Random r = new Random();
d1 = r.nextInt(9);
d2 = r.nextInt(9);
d3 = r.nextInt(9);
d4 = r.nextInt(9);
while(d1==d2||d1==d3||d1==d4||d2==d3||d2==d4||d3==d4)
{
    if(d1==d2||d2==d3||d2==d4)
    {
        d2 = r.nextInt(9);
    }
    if(d1==d3||d2==d3||d3==d4)
    {
        d3 = r.nextInt(9);
    }
    if(d1==d4||d2==d4||d3==d4)
    {
        d4 = r.nextInt(9);
    }
}   
System.out.println(d1+""+d2+""+d3+""+d4);

here are the test cases(generated from System.out.println(R1+""+R2+""+R3+""+R4);) are as following :-

 0123 |  OK as required
 1234 |  OK as required
 2123 |  not OK because 2 is present more than one time 
 9870 |  OK as required
 0444 |  not OK because 4 is present more than one time

Now My question here is, that if there is some better way to do this. If I could enhance it in some way?

Answer 1

A couple of approaches:

1. Use a Set to hold the digits and keep adding random digits until the set has four values in it.

2. Create an array with values 0-9 in it. Shuffle the array and take the first four values.

If performance matters, you will want to try a couple of different methods and see which is faster.

Answer 2

Create a list of integers from 0 to 9, shuffle it and extract the first 4.

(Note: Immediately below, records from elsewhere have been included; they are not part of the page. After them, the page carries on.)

Relaxed structures: Nb4Mo3Pt

Biaxial strain was applied to Nb4Mo3Pt in the (001) plane. Positive strain is tensile. Indices refer to the conventional cell of the ordered crystal (Pmmm). On the cubic axes of the simpler crystal in which Mo and Pt aren't told apart, (001) is of the type {110}. The atoms and the rest of the lattice relaxed, so that the only stress is the imposed one.

Nb4Mo3Pt (Pmmm), relaxed in rev-vdW-DF2 (VASP):
{"group": "Pmmm", "cell": {"a": 3.254, "b": 4.544, "c": 8.971}, "sites": [["Mo", "1f", 0.5, 0.5, 0], ["Mo", "2s", 0.5, 0, 0.256], ["Nb", "1a", 0, 0, 0], ["Nb", "1c", 0, 0, 0.5], ["Nb", "2r", 0, 0.5, 0.2442], ["Pt", "1h", 0.5, 0.5, 0.5]]}

Nb4Mo3Pt (Pmmm), relaxed in GAM (VASP):
{"group": "Pmmm", "cell": {"a": 3.267, "b": 4.563, "c": 9.046}, "sites": [["Mo", "1f", 0.5, 0.5, 0], ["Mo", "2s", 0.5, 0, 0.2557], ["Nb", "1a", 0, 0, 0], ["Nb", "1c", 0, 0, 0.5], ["Nb", "2r", 0, 0.5, 0.2449], ["Pt", "1h", 0.5, 0.5, 0.5]]}

Nb4Mo3Pt (Pmmm), relaxed in r2SCAN+SOC (our DFT code):
{"group": "Pmmm", "cell": {"a": 3.261, "b": 4.552, "c": 8.992}, "sites": [["Mo", "1f", 0.5, 0.5, 0], ["Mo", "2s", 0.5, 0, 0.2566], ["Nb", "1a", 0, 0, 0], ["Nb", "1c", 0, 0, 0.5], ["Nb", "2r", 0, 0.5, 0.2444], ["Pt", "1h", 0.5, 0.5, 0.5]]}

Nb4Mo3Pt (Pmmm), relaxed in HSEsol (our DFT code):
{"group": "Pmmm", "cell": {"a": 3.223, "b": 4.522, "c": 8.868}, "sites": [["Mo", "1f", 0.5, 0.5, 0], ["Mo", "2s", 0.5, 0, 0.2569], ["Nb", "1a", 0, 0, 0], ["Nb", "1c", 0, 0, 0.5], ["Nb", "2r", 0, 0.5, 0.243], ["Pt", "1h", 0.5, 0.5, 0.5]]}

Nb4Mo3Pt (Pmmm), relaxed in LDA (SIESTA):
{"group": "Pmmm", "cell": {"a": 3.221, "b": 4.498, "c": 8.887}, "sites": [["Mo", "1f", 0.5, 0.5, 0], ["Mo", "2s", 0.5, 0, 0.256], ["Nb", "1a", 0, 0, 0], ["Nb", "1c", 0, 0, 0.5], ["Nb", "2r", 0, 0.5, 0.2447], ["Pt", "1h", 0.5, 0.5, 0.5]]}

Nb4Mo3Pt (Pmmm), +1.5% biaxial strain in the (001) plane, relaxed in r2SCAN (our DFT code):
{"group": "Pmmm", "cell": {"a": 3.309, "b": 4.623, "c": 8.852}, "sites": [["Mo", "1f", 0.5, 0.5, 0], ["Mo", "2s", 0.5, 0, 0.256], ["Nb", "1a", 0, 0, 0], ["Nb", "1c", 0, 0, 0.5], ["Nb", "2r", 0, 0.5, 0.2444], ["Pt", "1h", 0.5, 0.5, 0.5]]}

Nb4Mo3Pt (Pmmm), +1.5% biaxial strain in the (001) plane, relaxed in PBEsol (our DFT code):
{"group": "Pmmm", "cell": {"a": 3.286, "b": 4.587, "c": 8.787}, "sites": [["Mo", "1f", 0.5, 0.5, 0], ["Mo", "2s", 0.5, 0, 0.2556], ["Nb", "1a", 0, 0, 0], ["Nb", "1c", 0, 0, 0.5], ["Nb", "2r", 0, 0.5, 0.2445], ["Pt", "1h", 0.5, 0.5, 0.5]]}

Nb4Mo3Pt (Pmmm), +1.5% biaxial strain in the (001) plane, relaxed in GAM (VASP):
{"group": "Pmmm", "cell": {"a": 3.316, "b": 4.632, "c": 8.932}, "sites": [["Mo", "1f", 0.5, 0.5, 0], ["Mo", "2s", 0.5, 0, 0.2551], ["Nb", "1a", 0, 0, 0], ["Nb", "1c", 0, 0, 0.5], ["Nb", "2r", 0, 0.5, 0.245], ["Pt", "1h", 0.5, 0.5, 0.5]]}

Nb4Mo3Pt (Pmmm), +1.5% biaxial strain in the (001) plane, relaxed in r2SCAN+SOC (our DFT code):
{"group": "Pmmm", "cell": {"a": 3.31, "b": 4.62, "c": 8.853}, "sites": [["Mo", "1f", 0.5, 0.5, 0], ["Mo", "2s", 0.5, 0, 0.256], ["Nb", "1a", 0, 0, 0], ["Nb", "1c", 0, 0, 0.5], ["Nb", "2r", 0, 0.5, 0.2447], ["Pt", "1h", 0.5, 0.5, 0.5]]}

Nb4Mo3Pt (Pmmm), +1.5% biaxial strain in the (001) plane, relaxed in HSE06 (our DFT code):
{"group": "Pmmm", "cell": {"a": 3.292, "b": 4.62, "c": 8.802}, "sites": [["Mo", "1f", 0.5, 0.5, 0], ["Mo", "2s", 0.5, 0, 0.2563], ["Nb", "1a", 0, 0, 0], ["Nb", "1c", 0, 0, 0.5], ["Nb", "2r", 0, 0.5, 0.2432], ["Pt", "1h", 0.5, 0.5, 0.5]]}

Nb4Mo3Pt (Pmmm), +3% biaxial strain in the (001) plane, relaxed in r2SCAN (our DFT code):
{"group": "Pmmm", "cell": {"a": 3.358, "b": 4.691, "c": 8.722}, "sites": [["Mo", "1f", 0.5, 0.5, 0], ["Mo", "2s", 0.5, 0, 0.2554], ["Nb", "1a", 0, 0, 0], ["Nb", "1c", 0, 0, 0.5], ["Nb", "2r", 0, 0.5, 0.2448], ["Pt", "1h", 0.5, 0.5, 0.5]]}

Nb4Mo3Pt (Pmmm), +3% biaxial strain in the (001) plane, relaxed in PBEsol (our DFT code):
{"group": "Pmmm", "cell": {"a": 3.334, "b": 4.655, "c": 8.658}, "sites": [["Mo", "1f", 0.5, 0.5, 0], ["Mo", "2s", 0.5, 0, 0.255], ["Nb", "1a", 0, 0, 0], ["Nb", "1c", 0, 0, 0.5], ["Nb", "2r", 0, 0.5, 0.2448], ["Pt", "1h", 0.5, 0.5, 0.5]]}

Nb4Mo3Pt (Pmmm), +3% biaxial strain in the (001) plane, relaxed in GAM (VASP):
{"group": "Pmmm", "cell": {"a": 3.365, "b": 4.7, "c": 8.819}, "sites": [["Mo", "1f", 0.5, 0.5, 0], ["Mo", "2s", 0.5, 0, 0.2545], ["Nb", "1a", 0, 0, 0], ["Nb", "1c", 0, 0, 0.5], ["Nb", "2r", 0, 0.5, 0.2451], ["Pt", "1h", 0.5, 0.5, 0.5]]}

Nb4Mo3Pt (Pmmm), +3% biaxial strain in the (001) plane, relaxed in r2SCAN+SOC (our DFT code):
{"group": "Pmmm", "cell": {"a": 3.359, "b": 4.688, "c": 8.722}, "sites": [["Mo", "1f", 0.5, 0.5, 0], ["Mo", "2s", 0.5, 0, 0.2554], ["Nb", "1a", 0, 0, 0], ["Nb", "1c", 0, 0, 0.5], ["Nb", "2r", 0, 0.5, 0.245], ["Pt", "1h", 0.5, 0.5, 0.5]]}

Nb4Mo3Pt (Pmmm), +3% biaxial strain in the (001) plane, relaxed in HSE06 (our DFT code):
{"group": "Pmmm", "cell": {"a": 3.34, "b": 4.688, "c": 8.684}, "sites": [["Mo", "1f", 0.5, 0.5, 0], ["Mo", "2s", 0.5, 0, 0.2555], ["Nb", "1a", 0, 0, 0], ["Nb", "1c", 0, 0, 0.5], ["Nb", "2r", 0, 0.5, 0.2435], ["Pt", "1h", 0.5, 0.5, 0.5]]}

Nb4Mo3Pt (Pmmm), +4.5% biaxial strain in the (001) plane, relaxed in r2SCAN (our DFT code):
{"group": "Pmmm", "cell": {"a": 3.407, "b": 4.76, "c": 8.592}, "sites": [["Mo", "1f", 0.5, 0.5, 0], ["Mo", "2s", 0.5, 0, 0.2548], ["Nb", "1a", 0, 0, 0], ["Nb", "1c", 0, 0, 0.5], ["Nb", "2r", 0, 0.5, 0.2452], ["Pt", "1h", 0.5, 0.5, 0.5]]}

Nb4Mo3Pt (Pmmm), +4.5% biaxial strain in the (001) plane, relaxed in PBEsol (our DFT code):
{"group": "Pmmm", "cell": {"a": 3.383, "b": 4.722, "c": 8.532}, "sites": [["Mo", "1f", 0.5, 0.5, 0], ["Mo", "2s", 0.5, 0, 0.2545], ["Nb", "1a", 0, 0, 0], ["Nb", "1c", 0, 0, 0.5], ["Nb", "2r", 0, 0.5, 0.2451], ["Pt", "1h", 0.5, 0.5, 0.5]]}

Nb4Mo3Pt (Pmmm), +4.5% biaxial strain in the (001) plane, relaxed in rev-vdW-DF2 (VASP):
{"group": "Pmmm", "cell": {"a": 3.4, "b": 4.749, "c": 8.58}, "sites": [["Mo", "1f", 0.5, 0.5, 0], ["Mo", "2s", 0.5, 0, 0.2543], ["Nb", "1a", 0, 0, 0], ["Nb", "1c", 0, 0, 0.5], ["Nb", "2r", 0, 0.5, 0.2449], ["Pt", "1h", 0.5, 0.5, 0.5]]}

Nb4Mo3Pt (Pmmm), +4.5% biaxial strain in the (001) plane, relaxed in GAM (VASP):
{"group": "Pmmm", "cell": {"a": 3.414, "b": 4.769, "c": 8.71}, "sites": [["Mo", "1f", 0.5, 0.5, 0], ["Mo", "2s", 0.5, 0, 0.2539], ["Nb", "1a", 0, 0, 0], ["Nb", "1c", 0, 0, 0.5], ["Nb", "2r", 0, 0.5, 0.2453], ["Pt", "1h", 0.5, 0.5, 0.5]]}

Nb4Mo3Pt (Pmmm), +4.5% biaxial strain in the (001) plane, relaxed in r2SCAN+SOC (our DFT code):
{"group": "Pmmm", "cell": {"a": 3.408, "b": 4.756, "c": 8.594}, "sites": [["Mo", "1f", 0.5, 0.5, 0], ["Mo", "2s", 0.5, 0, 0.2548], ["Nb", "1a", 0, 0, 0], ["Nb", "1c", 0, 0, 0.5], ["Nb", "2r", 0, 0.5, 0.2455], ["Pt", "1h", 0.5, 0.5, 0.5]]}

Nb4Mo3Pt (Pmmm), +4.5% biaxial strain in the (001) plane, relaxed in HSE06 (our DFT code):
{"group": "Pmmm", "cell": {"a": 3.389, "b": 4.756, "c": 8.562}, "sites": [["Mo", "1f", 0.5, 0.5, 0], ["Mo", "2s", 0.5, 0, 0.2546], ["Nb", "1a", 0, 0, 0], ["Nb", "1c", 0, 0, 0.5], ["Nb", "2r", 0, 0.5, 0.244], ["Pt", "1h", 0.5, 0.5, 0.5]]}

Nb4Mo3Pt (Pmmm), +4.5% biaxial strain in the (001) plane, relaxed in HSEsol (our DFT code):
{"group": "Pmmm", "cell": {"a": 3.368, "b": 4.725, "c": 8.505}, "sites": [["Mo", "1f", 0.5, 0.5, 0], ["Mo", "2s", 0.5, 0, 0.2548], ["Nb", "1a", 0, 0, 0], ["Nb", "1c", 0, 0, 0.5], ["Nb", "2r", 0, 0.5, 0.2442], ["Pt", "1h", 0.5, 0.5, 0.5]]}

Nb4Mo3Pt (Pmmm), +4.5% biaxial strain in the (001) plane, relaxed in LDA (SIESTA):
{"group": "Pmmm", "cell": {"a": 3.366, "b": 4.7, "c": 8.491}, "sites": [["Mo", "1f", 0.5, 0.5, 0], ["Mo", "2s", 0.5, 0, 0.2544], ["Nb", "1a", 0, 0, 0], ["Nb", "1c", 0, 0, 0.5], ["Nb", "2r", 0, 0.5, 0.2454], ["Pt", "1h", 0.5, 0.5, 0.5]]}

Nb4Mo3Pt (Pmmm), +4.5% biaxial strain in the (001) plane, other dimensions held, relaxed in r2SCAN (our DFT code):
{"group": "Pmmm", "cell": {"a": 3.407, "b": 4.76, "c": 8.992}, "sites": [["Mo", "1f", 0.5, 0.5, 0], ["Mo", "2s", 0.5, 0, 0.2558], ["Nb", "1a", 0, 0, 0], ["Nb", "1c", 0, 0, 0.5], ["Nb", "2r", 0, 0.5, 0.2443], ["Pt", "1h", 0.5, 0.5, 0.5]]}

Nb4Mo3Pt (Pmmm), +4.5% biaxial strain in the (001) plane, other dimensions held, relaxed in PBEsol (our DFT code):
{"group": "Pmmm", "cell": {"a": 3.383, "b": 4.722, "c": 8.924}, "sites": [["Mo", "1f", 0.5, 0.5, 0], ["Mo", "2s", 0.5, 0, 0.2554], ["Nb", "1a", 0, 0, 0], ["Nb", "1c", 0, 0, 0.5], ["Nb", "2r", 0, 0.5, 0.2444], ["Pt", "1h", 0.5, 0.5, 0.5]]}

Nb4Mo3Pt (Pmmm), +4.5% biaxial strain in the (001) plane, other dimensions held, relaxed in GAM (VASP):
{"group": "Pmmm", "cell": {"a": 3.414, "b": 4.769, "c": 9.046}, "sites": [["Mo", "1f", 0.5, 0.5, 0], ["Mo", "2s", 0.5, 0, 0.2545], ["Nb", "1a", 0, 0, 0], ["Nb", "1c", 0, 0, 0.5], ["Nb", "2r", 0, 0.5, 0.2446], ["Pt", "1h", 0.5, 0.5, 0.5]]}

Nb4Mo3Pt (Pmmm), +4.5% biaxial strain in the (001) plane, other dimensions held, relaxed in r2SCAN+SOC (our DFT code):
{"group": "Pmmm", "cell": {"a": 3.408, "b": 4.756, "c": 8.992}, "sites": [["Mo", "1f", 0.5, 0.5, 0], ["Mo", "2s", 0.5, 0, 0.2557], ["Nb", "1a", 0, 0, 0], ["Nb", "1c", 0, 0, 0.5], ["Nb", "2r", 0, 0.5, 0.2446], ["Pt", "1h", 0.5, 0.5, 0.5]]}

Nb4Mo3Pt (Pmmm), +4.5% biaxial strain in the (001) plane, other dimensions held, relaxed in HSE06 (our DFT code):
{"group": "Pmmm", "cell": {"a": 3.389, "b": 4.756, "c": 8.926}, "sites": [["Mo", "1f", 0.5, 0.5, 0], ["Mo", "2s", 0.5, 0, 0.2559], ["Nb", "1a", 0, 0, 0], ["Nb", "1c", 0, 0, 0.5], ["Nb", "2r", 0, 0.5, 0.2428], ["Pt", "1h", 0.5, 0.5, 0.5]]}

public static void main(String[] args) {
    List<Integer> numbers = new ArrayList<>();
    for(int i = 0; i < 10; i++){
        numbers.add(i);
    }

    Collections.shuffle(numbers);

    String result = "";
    for(int i = 0; i < 4; i++){
        result += numbers.get(i).toString();
    }
    System.out.println(result);
}

There's some ugly string-to-int conversing going on, but you get the idea. Depending on your use case you can see what is needed.

Answer 3

Here's my approach, even though it uses a lot of string parsing but no data structure:

 static int generateNumber(int length){
            String result = "";
            int random;
            while(true){
                random  = (int) ((Math.random() * (10 )));
                if(result.length() == 0 && random == 0){//when parsed this insures that the number doesn't start with 0
                    random+=1;
                    result+=random;
                }
                else if(!result.contains(Integer.toString(random))){//if my result doesn't contain the new generated digit then I add it to the result
                    result+=Integer.toString(random);
                }
                if(result.length()>=length){//when i reach the number of digits desired i break out of the loop and return the final result
                    break;
                }
            }

            return Integer.parseInt(result);
        }

Answer 4

Use a Set maybe?

Random r = new Random();
Set<Integer> s = new HashSet<Integer>();
while (s.size() < 4) {
    s.add(r.nextInt(9));
}